Pressure and Temperature Effects on Stoichiometry and Microstructure of Nitrogen-Rich TiN Thin Films Synthesized via Reactive Magnetron DC-Sputtering

Abstract EN

Nitrogen-rich titanium nitride (TiN) thin films containing excess nitrogen up to 87.0 at.% were produced on (100) Si substrates via the reactive magnetron DC-sputtering of a commercially available 99.995 at.% pure Ti target within an argon-nitrogen (Ar-N2) atmosphere with a 20-to-1 gas ratio.

The process pressure (PP) and substrate temperature (TS) at which deposition occurred were varied systematically between 0.26 Pa–1.60 Pa and between 15.0∘C–600∘C, respectively, and their effects on the chemical composition, surface morphology, and preferred orientation were characterized by energy dispersive X-ray spectroscopy (EDS), field emission scanning electron microscopy (FE-SEM), and X-ray diffraction (XRD).

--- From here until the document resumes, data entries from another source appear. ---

ML estimates for possibly hypothetical materials (not calculations):

Within ML-r2SCAN, Br₇ClLi₁₂O₂ (space group R3) is found to have a shear modulus of 13 GPa.

intermetallic InW₇Zr₂ (space group I4/mmm) was studied in ML-r2SCAN, where its shear modulus equals 94 GPa.

intermetallic Pd₃PtIn₂ (space group Cmmm) was studied in ML-r2SCAN, where its shear modulus equals 51 GPa.

Within ML-r2SCAN, intermetallic NbCu₄In₅ (space group P4/mmm) is found to have a shear modulus of 35 GPa.

Within ML-r2SCAN+rVV10, CoO₆PZn₂ (space group Pnma) is found to have a shear modulus of 52 GPa.

intermetallic SrMg₉Cu₃ (space group C2/m) was studied in ML-r2SCAN, where its shear modulus equals 25 GPa.

intermetallic MnCo₃NiBa₅ (space group R3m) was studied in ML-r2SCAN, where its shear modulus equals 6 GPa.

Within ML-r2SCAN, intermetallic Sc₃MgAu₄ (space group R3̄m) is found to have a shear modulus of 35 GPa.

KWO3 (space group I213) was studied in ML-PBEsol, where its shear modulus equals 63 GPa.

Within ML-r2SCAN, YRhGe₃ (yttrium rhodium germanide) (space group P4/mmm) is found to have a shear modulus of 40 GPa.

Y₂RuPdSi (yttrium ruthenium palladium silicide) (space group P4/mmm) was studied in ML-r2SCAN, where its shear modulus equals 43 GPa.

Ca₂MnO₇P (space group Cm) was studied in ML-HSE06, where its shear modulus equals 29 GPa.

Ge₂OSc₂Sr₂ (space group I4/mmm) was studied in ML-r2SCAN, where its shear modulus equals 48 GPa.

intermetallic CaNi₂Ag₃ (space group P6/mmm) was studied in ML-r2SCAN, where its shear modulus equals 40 GPa.

intermetallic Y₄Cu₉Sn₄Pt₃ (space group I4mm) was studied in ML-r2SCAN, where its shear modulus equals 36 GPa.

Ba17Y3Mn3O4 (space group Cm) was studied in ML-r2SCAN+rVV10, where its shear modulus equals 7 GPa.

Within ML-r2SCAN, V3Cu2As6C2 (space group P1) is found to have a shear modulus of 66 GPa.

intermetallic Mg₂ReMn₃ (space group P6₃/mmc) was studied in ML-r2SCAN, where its shear modulus equals 55 GPa.

intermetallic Sr₃Pt₄Al₂ (space group C2/m) was studied in ML-r2SCAN, where its shear modulus equals 27 GPa.

Al₄TaV₆W₃Zr₄ (space group C2/m) was studied in ML-r2SCAN, where its shear modulus equals 63 GPa.

intermetallic CoAgNb (space group P6̄2m) was studied in ML-r2SCAN, where its shear modulus equals 58 GPa.

As₂Ni₂₅Sb₃Te₅ (space group P3m1) was studied in ML-r2SCAN, where its shear modulus equals 45 GPa.

Within ML-r2SCAN, Ba₂GeO₆Ti (space group Fm3̄m) is found to have a shear modulus of 110 GPa.

Within ML-r2SCAN+rVV10, MgZrTe₃ (magnesium zirconium telluride) (space group C2/m) is found to have a shear modulus of 20 GPa.

Within ML-r2SCAN, CaMg₂Pd₃F₁₈ (calcium magnesium palladium fluoride) (space group R3̄m) is found to have a shear modulus of 26 GPa.

Within ML-r2SCAN, NdRhO3 (space group Pnma) is found to have a shear modulus of 69 GPa.

Within ML-r2SCAN, intermetallic HfTiCr₂Co₂ (space group P3m1) is found to have a shear modulus of 77 GPa.

Within ML-r2SCAN, Hf₃Zr₃AlAs₂ (hafnium zirconium aluminum arsenide) (space group P6̄2m) is found to have a shear modulus of 79 GPa.

Within ML-r2SCAN, In₆O₇Si₂ (space group R3) is found to have a shear modulus of 13 GPa.

Within ML-r2SCAN, intermetallic SrMg₆Ag₄ (space group P6̄m2) is found to have a shear modulus of 17 GPa.

LaIr₂P₂ (lanthanum iridium phosphide) (space group I4/mmm) was studied in ML-r2SCAN, where its shear modulus equals 71 GPa.

YZnCu₃Si₃ (yttrium zinc copper silicide) (space group I4̄m2) was studied in ML-r2SCAN, where its shear modulus equals 62 GPa.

Neural-network predictions for materials that may not exist (not calculations):

At the ML-r2SCAN level, Ga2Pd8Ta in C2/m shows a cohesive energy with spin-orbit coupling of 4.67 eV/atom.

Machine-learning estimates for materials that may not exist:

At the ML-HSE level, Ra3WO6 (P-1) shows an estimated E<sub>g</sub> of 4.12 eV. At the ML-HSE level, Rb<sub>2</sub>Pu<sub>2</sub>ZrS<sub>6</sub> (C2/m, monoclinic) shows an estimated E<sub>g</sub> of 2.23 eV. At the ML-HSE level, Lu<sub>2</sub>Zr<sub>4</sub>O<sub>11</sub> (Cm, monoclinic) shows an estimated E<sub>g</sub> of 5.69 eV. According to ML-HSE, Pd<sub>2</sub>SnS<sub>3</sub> (P-3m1, trigonal) has an estimated E<sub>g</sub> of 0.00 eV. According to ML-HSE, C5H11F2As3 (P-6) has an estimated E<sub>g</sub> of 4.41 eV. At the ML-HSE level, Ba<sub>4</sub>Ru<sub>4</sub>O<sub>11</sub> (Pmm2, orthorhombic) shows an estimated E<sub>g</sub> of 0.00 eV. At the ML-HSE level, Ag<sub>3</sub>AsF<sub>8</sub> (P1, triclinic) shows an estimated E<sub>g</sub> of 3.05 eV. According to ML-HSE, C<sub>5</sub>H<sub>6</sub>N<sub>3</sub>Br (P-1, triclinic) has an estimated E<sub>g</sub> of 3.96 eV.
Estimates from a network trained on simulations for materials that may not exist (not calculations)

| Crystal | Space group | System | Method | Remark | Result |
|---|---|---|---|---|---|
| tetragonal Ir1 O6 Pt1 Ti1 | P4_2nm | - | ML-DFT-r2SCAN | - | Fermi-level DOS including spin-orbit effects 0.19 per eV per atom |
| P21/m HfS3(001) on Fm-3m CrN(100) | - | - | ML-r2SCAN+rVV10 with HSE06 band edges | - | conduction band offset of the film with respect to the substrate -0.5 eV |
| tetragonal Ag2 Cu1 P1 Se4 | I-4 | Ga interstitial defect | ML-r2SCAN, against HSE06's band edges | - | depth ΔE of the deepest defect level from the closer of E_c and E_v 0.43 eV |
| tetragonal Al5 Co1 Mg2 Ni2 | P-4m2 | - | ML-DFT-r2SCAN | - | degree of transport spin polarisation 22 % |
| hexagonal Ge2 Hg1 P2 Sb2 Zn1 | P6_3mc | - | ML-r2SCAN+rVV10 | - | zero-point vibrational energy 32 meV per atom |
| In0.4375Al0.5625As0.875P0.125/CdSe on GaP(001) | - | - | ML-HSE06 + spin-orbit coupling | - | estimated bandgap of the second layer 1.1 eV |
| tetragonal Br5 K2 Se1 Ta1 | I4mm | - | ML-r2SCAN+rVV10 | - | E_coh (SOC) 3.5 eV atom⁻¹ |
| orthorhombic Ho1 In1 S3 | Pnma | at a temperature of 300 K | ML-DFT-r2SCAN | - | thermal-conductivity-weighted median phonon group velocity 2.0 km/s |
| melt-quenched amorphous Nb17.2Hf9.4La4.7O68.8 | - | - | ML-r2SCAN with HSE06's shift | a learned potential made the glass; this method failed a lab check | refractive index at 633 nm 2.13 |
| monoclinic Pd2 Pt2 Sn1 | C2/m | - | ML-DFT-r2SCAN | - | Debye velocity 2.0 km/s |
| tetragonal Ga1 Te2 Zr1 | I4/mmm | neutral missing Ga atom | ML-DFT-r2SCAN | - | change in total cell magnetization due to one vacancy 0.00 μ_B |
| orthorhombic Au1 Na2 P1 | Cmcm | at a temperature of 300 K | ML-DFT-r2SCAN | - | median mean free path of heat-carrying phonons 13 nm |
| hexagonal Al9 Eu5 Li6 | P-6m2 | - | ML-DFT-r2SCAN | - | magnetic polarization J 0.08 T |
| Mn3NIr12 | P4/mmm | - | ML-DFT-r2SCAN | - | estimated fundamental gap including spin–orbit effects 0.0 eV |
| monoclinic Au2 O14 Pb5 Pd3 | P2/c | - | ML-DFT-r2SCAN | - | energy offset between the first and second valence bands 0.02 eV |
| hexagonal Mg1 Ni4 S5 | P6_3/mmc | - | ML-r2SCAN and r2SCAN+rVV10 | - | optical index n 3.3 |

ML estimates for possibly hypothetical materials (not first-principles results):

Calculations on zirconium iridium germanide (Zr₆IrGe₂) (space group #189) with ML-r2SCAN meta-GGA yield a plasma frequency of 3.39 eV. With ML-r2SCAN meta-GGA, we obtain for thulium beryllium silicide (TmBe₂Si) (space group #62) a plasma frequency of 3.54 eV. Calculations on ZnIn₄Ga₅ intermetallic (space group #5) with ML-r2SCAN meta-GGA yield a plasma frequency of 6.81 eV. With ML-r2SCAN meta-GGA, we obtain for LaTiNi₂Zn₄ intermetallic (space group #189) a plasma frequency of 3.26 eV. With ML-r2SCAN meta-GGA, we obtain for ScHfFeGa intermetallic (space group #99) a plasma frequency of 3.34 eV. With ML-r2SCAN meta-GGA, we obtain for sodium yttrium selenide (NaY₃Se₄) (space group #53) a plasma frequency of 3.73 eV. With ML-r2SCAN meta-GGA, we obtain for Hf₈Ti₁₇Mo₁₄ intermetallic (space group #59) a plasma frequency of 2.58 eV. Calculations on aluminum gold germanide (AlAuGe₃) (space group #63) with ML-r2SCAN meta-GGA yield a plasma frequency of 4.24 eV. With ML-r2SCAN meta-GGA, we obtain for La5Mg5P2Rh12 (space group Immm) a plasma frequency of 2.82 eV. Calculations on Ni4Ir4RuPt2 (space group R32) with ML-r2SCAN meta-GGA yield a plasma frequency of 3.99 eV. Calculations on BaPdZr₂Ga₄ intermetallic (space group #166) with ML-r2SCAN meta-GGA yield a plasma frequency of 2.97 eV. With ML-r2SCAN meta-GGA, we obtain for Nb₁₃InRe₃Pd intermetallic (space group #65) a plasma frequency of 3.88 eV.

The EDS analysis confirms increasing nitrogen content with increasing PP and TS.

The SEM images reveal a uniform and crystallized surface morphology as well as a closely packed cross-sectional morphology for all crystalline films and a loosely packed cross-sectional morphology for amorphous films.

Films produced at lower PP and TS have a pyramidal surface morphology which transitions to a columnar and stratified structure as PP and TS increase.

The XRD analysis confirms the existence of only the δ-TiN phase and the absence of other nitrides, oxides, and/or sillicides in all cases.

It also indicates that at lower PP and TS, the preferred orientation relative to the substrate is along the (111) planes, and that it transitions to a random orientation along the (200), (220), and (311) planes as PP and TS increase and these results correlate with and qualify those observed by SEM.